The logic behind “ren” or “renny,” is that it is short for “parent,” in the same way that Mom/Mommy and Dad/Daddy are short for mother and father, (completely ignoring the fact that Dad doesn’t make a damn bit of sense.)
The suggestion here is that parent is gender neutral, and should thus be used as the basis for a gender neutral term. The only problem is that parent is NOT, in fact, gender neutral, at least not entirely.
The fact that ren/renny’s wordsmiths chose to exclude “Pa” from their derivative, as the isolate itself is a prefix denoting that something is of or pertains to fatherliness, clearly demonstrates a gender association which even they could not ignore.
To truly be gender neutral, the new word must ignore the word parent as a gender neutral root, and instead look towards the roots of mother and father.
father comes from faeder, and mother comes from modor, but unfortunately no gender neutral equivalent is known to exist. The two words are similar, which is why their derivatives are similar as well, and while this might not hold true of a gender neutral root or it’s derivative, we can infer that they would.
SINCE there is no etymological basis for a gender neutral, and we are assuming similar morphology even if there were, we must look at the current forms of the two words, father and mother, to extrapolate the gender neutral.
The common portion of father and mother, “ther,” need not be altered as it is already gender neutral on account of it’s commonality. We must instead look only at what’s different and determine it’s mean. In the case of father and mother, what is different are the first two letters. We therefore need only find the mean prefix of of the prefixes “fa” and “mo,” and combine them with the already gender neutral ther.
To determine the mean prefix, we first need to break the prefixes into their constituent pairs of F and M, and A and O.
Obviously the mean of two vowels would need to be a vowel, so we will exclude consonants entirely from this determination. Two vowels fall between A and O, and they are E and I, there is no basis for deciding between them, but fortunately the two are often paired together, and we will therefore do just that.
The mean letters of F and M are I and J, but just as with the vowels, the mean of two consonants should be a consonant, leaving J as the mean of the two.
The gender neutral of father and mother would therefore be “Jeither.”
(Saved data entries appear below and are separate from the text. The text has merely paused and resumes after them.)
Calculations on Fe2O2(TeO3) (space group P21/c) with r²SCAN+U yield a magnetic moment of 0.0 μ_B/atom.
Calculations on the Hf-V-Zn compound HfVZn2 (space group R3m) with r²SCAN (remark: the magnetic order is undecided) yield a magnetic moment of 0.1 μ_B/atom.
Calculations on the V-Fe-Sn compound V3Fe3Sn4 (space group C2/m) with r²SCAN (remark: the magnetic order is undecided) yield a magnetic moment of 0.0 μ_B/atom.
With HSE, we obtain for LiFeSe2 (space group Cm) a magnetic moment of 0.0 μ_B/atom.
With r²SCAN+U+rVV10, we obtain for the cobalt chloride CoCl2 (space group I-42d) a magnetic moment of 0.0 μ_B/atom.
With r²SCAN+U+rVV10, we obtain for the titanium tungsten oxide TiW2O7 (space group Imm2) a magnetic moment of 0.2 μ_B/atom.
With r²SCAN+rVV10, we obtain for LaPtPO (space group C2/m) a magnetic moment of 0.0 μ_B/atom.
With r²SCAN, we obtain for HfIrAl (space group Pnma) a magnetic moment of 0.0 μ_B/atom.
With r²SCAN, we obtain for the magnesium arsenide Mg6As (space group P21/m) a magnetic moment of 0.0 μ_B/atom.
Calculations on Hg6TiV2S6 (space group R-3) with r²SCAN (remark: the magnetic order is undecided) yield a magnetic moment of 0.2 μ_B/atom.
Calculations on Fe8P (space group P63/mmc) with r²SCAN yield a magnetic moment of 2.3 μ_B/atom.
Calculations on the copper niobium oxide Cu3NbO4 (space group I23) with r²SCAN yield a magnetic moment of 0.0 μ_B/atom.
With r²SCAN+rVV10, we obtain for NaInSe2 (space group I41/amd) a magnetic moment of 0.0 μ_B/atom.
Calculations on MgCN2 (space group C2/m) with r²SCAN+rVV10 yield a magnetic moment of 0.0 μ_B/atom.
Calculations on Ca2B6O11 (space group P4bm) with r²SCAN yield a magnetic moment of 0.0 μ_B/atom.
Calculations on Ge2Se5 (space group P2/c) with r²SCAN+rVV10 yield a magnetic moment of 0.0 μ_B/atom.
Calculations on the actinium scandium hafnium oxide AcScHfO5 (space group Pbam) with r²SCAN yield a magnetic moment of 0.0 μ_B/atom.
With r²SCAN, we obtain for Si2O3Se (space group Ima2) a magnetic moment of 0.0 μ_B/atom.
With r²SCAN, we obtain for HfNbC (space group Pmn21) a magnetic moment of 0.0 μ_B/atom.
With r²SCAN, we obtain for the calcium palladium tungsten oxide Ca2PdWO6 (space group P21/c) a magnetic moment of 0.0 μ_B/atom.
With r²SCAN, we obtain for YCoO3 (space group Cc) (remark: the magnetic order is undecided) a magnetic moment of 0.0 μ_B/atom.
With r²SCAN, we obtain for Y7Zn2H10 (space group I4/mmm) a magnetic moment of 0.0 μ_B/atom.
With r²SCAN, we obtain for MgB2C6 (space group F222) a magnetic moment of 0.0 μ_B/atom.
With GGA-PBEsol, we obtain for Ni2Pd5Cu4Au (space group P4/mmm) a magnetic moment of 0.0 μ_B/atom.
With r²SCAN, we obtain for ZnSiO3 (space group I-4m2) a magnetic moment of 0.0 μ_B/atom.
With r²SCAN, we obtain for the La-Mg-Cu compound LaMgCu4 (space group F-43m) a magnetic moment of 0.0 μ_B/atom.
Calculations on GeTeSe4 (space group P1) with r²SCAN+rVV10 yield a magnetic moment of 0.0 μ_B/atom.
With r²SCAN, we obtain for YZr3C2O2 (space group R-3m) a magnetic moment of 0.0 μ_B/atom.
Calculations on the molybdenum oxide MoO (space group P-3m1) with r²SCAN yield a magnetic moment of 0.0 μ_B/atom.
With r²SCAN+rVV10, we obtain for the silver zinc antimonide Ag2ZnSb (space group P-1) a magnetic moment of 0.0 μ_B/atom.
Calculations on Mn3N (space group P6322) with r²SCAN yield a magnetic moment of 0.0 μ_B/atom.
Calculations on the indium silicide In2Si (space group P21/m) with r²SCAN yield a magnetic moment of 0.0 μ_B/atom.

To construct the short form, we should only need to take the prefix and attach it to it’s first letter, giving us “Jeij.” Due to the incongruity of the word dad however, things get a bit more complicated than that.
The short of father should be “faf,” but instead we replace the F with a D resulting in dad. D comes two places before F in the alphabet, but we can’t simply follow this same model as mom doesn’t and it therefore wouldn’t be gender neutral to do so. It also wouldn’t be gender neutral to ignore it either.
Instead of going two letters back from J, we should instead go one letter back, but this doesn’t work either, since one letter before J is I, and we’ve already excluded vowels. Excluding vowels would make two letters back G, and one letter back H, but we can’t do this EITHER, because H is ACTUALLY two letters behind, and some might argue we’re using circular logic to favor the patriarchy. Instead we must find the mean of H and J, but how does one find the mean of two letters where no letter exists between them?
Just as with E and I, we’ll simply use both letters. This gives us “Hjeihj” as the short form of Jeither. But how does one pronounce Hjeihj, and more specifically the combination of H and J? Much of English is derived from German, and fortunately for us German and Swedish are very similar languages which share a common root. There are rules in Swedish for how to pronounce Hj, such as with the name Hjalmar. Put simply, HJ is pronounced as a Y. This means that Hjeihj would be pronounced as “Yeiy,” but as we all know, American’s are culturally inept and pronounce everything wrong, often intentionally. To simplify proper pronunciation, we’re going to forego the Swedish spelling in favor of the phonetic spelling.
In conclusion, the gender neutral of mother and father is jeither, and the gender neutral of mom and dad is yeiy.